A dangerous entanglement of religious expression

by Tom Roberts, editor of NCR


Many news organizations have received news releases recently outlining the ambitions of some evangelical fundamentalist Christian groups to begin relief work in Iraq the minute the bullets stop flying. No doubt, they will be in line behind a host of other agencies and groups negotiating with the government and the military on exactly who will be dispensing humanitarian aid when the rebuilding of Iraq gets underway.

The curious thing is that some of the recent announcements come from groups whose leaders have made some rather nasty remarks about Islam in recent months.

For instance, the Rev. Franklin Graham, son of legendary evangelist the Rev. Billy Graham, has taken a different tack from his father, who, immediately after Sept. 11, urged tolerance toward Muslims.

The son, several months later in interviews and in a book he’s written, described Islam as “a very evil and wicked religion.” His relief group, Samaritan’s Purse, wants to take relief aid and the young Graham’s version of the Christian message to Iraq.

So does the Southern Baptist Convention, even though a former leader, according to a recent report in The New York Times, last year described the prophet Muhammed as a “pedophile” and “terrorist.”

That same Times story said the Bush administration is attempting to put some distance between itself and the aid groups without offending Religious Right voters.

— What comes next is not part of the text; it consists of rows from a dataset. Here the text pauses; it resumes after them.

| Compound | Space group | Case | Theory | Remark | Result |
|---|---|---|---|---|---|
| monoclinic ScSi3C3N | Pm, No. 6 | - | ML-r2SCAN | - | hole effective mass 1.01 mₑ |
| triclinic Sn2O2ICl2 | P-1, No. 2 | (001) surface plane | ML-r2SCAN+rVV10 | - | surface energy per unit area 0.12 J m⁻² |
| monoclinic Ta7Cu49MoW2 | C2/m, No. 12 | (100) surface plane | ML-r2SCAN | - | surface energy per unit area 1.88 J m⁻² |
| crystalline WN on amorphous HfO2 | - | - | ML-r2SCAN | a learned potential made the glass | unrelaxed W_sep 2.61 J m⁻² |
| cubic MgTe2 | Pa-3, No. 205 | Al dopant on a Te site | ML-HSE06 | further charges may be stable | (1-/0) charge transition level above the VBM 0.90 eV |
| CaPb3–β-Ga2O3(010) interface | - | - | ML-r2SCAN | - | interfacial energy per unit area (γ_int) -0.17 J m⁻² |
| glassy P15S71Zr14 | - | - | ML-r2SCAN+rVV10 | a learned potential made the glass | formation energy per atom (E_form) -0.59 eV per atom |
| HfSe2 monolayer supported on IrTe2 | - | - | ML-r2SCAN+rVV10 with HSE06 band edges | this method failed a lab check | n-type barrier height 0.30 eV |
| monoclinic Ba3P2Se8 | P21/c, No. 14 | Fr dopant on a Ba site | ML-r2SCAN+rVV10 with HSE06 band edges | further charges may be stable | (1-/0) charge transition level above the VBM 0.34 eV |
| CaSO4(010) on AlGaAs2(100) [zincblende (110)] | - | - | ML-r2SCAN+rVV10 with HSE06 band edges | - | ΔEv (film relative to the substrate) -4.14 eV |
| orthorhombic MnZr7O16 | Cmmm, No. 65 | - | ML-HSE06 | - | formation energy -3.28 eV per atom |
| GaAs/Hg0.1875Zn0.8125S0.375Se0.625 heterostructure grown on GaP(001) | - | - | ML-HSE06 with spin–orbit coupling | this method failed a lab check | ΔEv (first layer relative to the second layer) 0.91 eV |
| amorphous Ta66Al19Nb15 oxide | - | - | ML-r2SCAN with HSE06's shift | a learned potential made the glass; this method failed a lab check | predicted optical band gap (Tauc) 4.53 eV |
| Sr3SiO5(110) on a TiAlN2(001) [rock salt (100)] substrate | - | - | ML-r2SCAN+rVV10 | this method failed a lab check | ideal work of separation 1.47 J m⁻² |
| cubic Li2CaSi | P-43m, No. 215 | - | ML-r2SCAN | - | isotropic average of the lattice thermal conductivity tensor at 300 K without isotopic disorder (phonon Boltzmann equation, r2SCAN meta-GGA) 3.10 W/(m K) |
| glassy As35Nb36S13Se16 | - | - | ML-r2SCAN+rVV10 | a learned potential made the glass | gravimetric density 5.72 g/cm³ |
| ZrSe2 monolayer supported on Rh(110) | - | - | ML-r2SCAN+rVV10 | - | unrelaxed work of adhesion 1.81 J m⁻² |
| La2Zr2O7(110) on a NaYS2(0001) substrate | - | - | ML-r2SCAN+rVV10 | this method failed a lab check | ideal work of separation 0.78 J m⁻² |
| Pd6Mg2As | P-62m | - | ML-r2SCAN | - | G-modulus 35.6 GPa |
| orthorhombic HgTa2O6 | Pmmm, No. 47 | - | ML-r2SCAN | - | G-modulus 76 GPa |
| Ba2Ho(ScO3)2Br | P21/m | at 300 K | ML-r2SCAN | - | isotope-pure lattice thermal conductivity (LTC) 2.80 W/(m K) |
| YAu–AlN(0001) interface | - | - | ML-r2SCAN | - | interfacial energy per unit area (γ_int) 1.32 J m⁻² |
| rhombohedral Si6B7Sb7H36 | R3m, No. 160 | - | ML-DD-r2SCANH | - | predicted band gap Eg 4.65 eV |
| hexagonal Sr3Ir(CN)3 | P63/m, No. 176 | N-site vacancy | ML-DD-RSH-CAM | further charges may be stable | (1-/0) charge transition level above the VBM 1.49 eV |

Machine-learning estimates for possibly hypothetical materials.

With ML-r2SCAN+rVV10, we obtain for amorphous Sn82Ga12Si6 oxide (remark: a learned potential made the glass) a formation energy of -1.82 eV/atom. With ML-r²SCAN, we obtain for Ca4HfZr3S12 (R3) an energy of formation of -2.06 eV/atom.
Values estimated by a neural network for known or invented materials.

Compound; Space group; Theory; VB1–VB2 splitting [eV]
BaB4Se7; Pmn21; ML-r2SCAN meta-GGA; 0.003
triclinic C4H7N8NaO3; P-1; ML-r2SCAN+rVV10; 0.038
NaZnH3; P21/c; ML-r2SCAN meta-GGA; 0.027
monoclinic K5TiP3; C2/c; ML-r2SCAN meta-GGA; 0.023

# Approximate values from a learned model for real and hypothetical materials

ML-r2SCAN+rVV10, against HSE06's band edges run on orthorhombic SrCaMgP2 in Cmc21, Cu in an interstitial position finished: trap depth of the deepest defect level, relative to the nearest band edge = 0.298 eV
ML-r2SCAN+rVV10, against HSE06's band edges run on rhombohedral Rb3Ba4Sr2Bi5 in R3, La dopant on a Ba site finished: trap depth of the deepest defect level, relative to the nearest band edge = 0.240 eV
ML-r2SCAN+rVV10, against HSE06's band edges run on tetragonal ZnBeTe2 in P-4m2, O in an interstitial position finished: trap depth of the deepest defect level, relative to the nearest band edge = 0.67 eV
ML-r2SCAN, against HSE06's band edges run on monoclinic NbO2 in P21/c, H in an interstitial position finished: trap depth of the deepest defect level, relative to the nearest band edge = 0.188 eV
ML-r2SCAN+rVV10, against HSE06's band edges run on MgCdGe2As4 in I-4, interstitial H finished: trap depth of the deepest defect level, relative to the nearest band edge = 0.244 eV
ML-r2SCAN, against HSE06's band edges run on monoclinic Ga2AgAuSe2S2 in P21/m, antisite Au on the Ga sublattice finished: trap depth of the deepest defect level, relative to the nearest band edge = 0.492 eV
ML-r2SCAN+rVV10, against HSE06's band edges run on monoclinic Cd2ZnTe3 in Cc, Li dopant on a Zn site finished: trap depth of the deepest defect level, relative to the nearest band edge = 0.178 eV
ML-r2SCAN, against HSE06's band edges run on hexagonal ZnTe in P63mc, P in an interstitial position finished: trap depth of the deepest defect level, relative to the nearest band edge = 0.83 eV
ML-r2SCAN, against HSE06's band edges run on monoclinic Bi2O2(SO4) in C2/c, As dopant on a S site finished: trap depth of the deepest defect level, relative to the nearest band edge = 0.74 eV
ML-r2SCAN, against HSE06's band edges run on tetragonal AgZn2GaTe4 in I-4, F in an interstitial position finished: trap depth of the deepest defect level, relative to the nearest band edge = 0.268 eV
ML-r2SCAN, against HSE06's band edges run on monoclinic Al2Ge2O7 in C2/c, Mg in an interstitial position finished: trap depth of the deepest defect level, relative to the nearest band edge = 1.49 eV
ML-r2SCAN, against HSE06's band edges run on monoclinic Cu2CdSnSe2S2 in C2, Pt in an interstitial position finished: trap depth of the deepest defect level, relative to the nearest band edge = 0.255 eV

It is a dance that some politicians have been attempting for some time -- keeping the Religious Right happy while staying far enough away to remain untainted by its most extreme views .

In the late 1980s, before the elder George Bush began his run in earnest for the presidency, a woman who was editor of a conservative Protestant evangelical magazine called me to tell me of a meeting she had attended at the then-vice president’s home. She said he had gathered a number of evangelical Protestant editors, with the help of the Rev. Jerry Falwell, to discuss his religious beliefs.

A few stories were done on the gathering, during which Bush explained that although he might not always use the language of evangelical Christianity, he was a true believer who had been raised with the Bible. Many of us then viewed the story as an oddity, an example of what politicians have to do to cement relationships with particular constituencies.

Since then, however, it has become clear that the religious right has definite designs on shaping domestic and international policy. This is not religion that seeks to inform politics, it is religion that wants to be a major player. And some would contend it has become just that, in a big way.

In recent weeks, we’ve run stories depicting the significant effect of conservative Christians on the current Bush administration, as well as the president’s view that God has conveyed a special “call of history” to America. His deputy director of public liaison, Tim Goeglein, was quoted as saying he thought “Bush is God’s man at this hour,” and Time magazine reported, “Privately, Bush even talked of being chosen by the grace of God to lead at that moment,” referring to the terrorist attack of Sept. 11, 2001.

What some might see as moral clarity others see as a dangerous entanglement of religious expression and theology that wraps itself around a specific world view.

In the case of the anti-Islam Christians who want to distribute aid, the danger becomes clear. No one needs further fuel on the smoldering suspicions of the Arab world that this is a Christian-Muslim battle, a revisiting of ancient enmities played out by a modern superpower with high-tech means. In this case, a far more inclusive God is essential.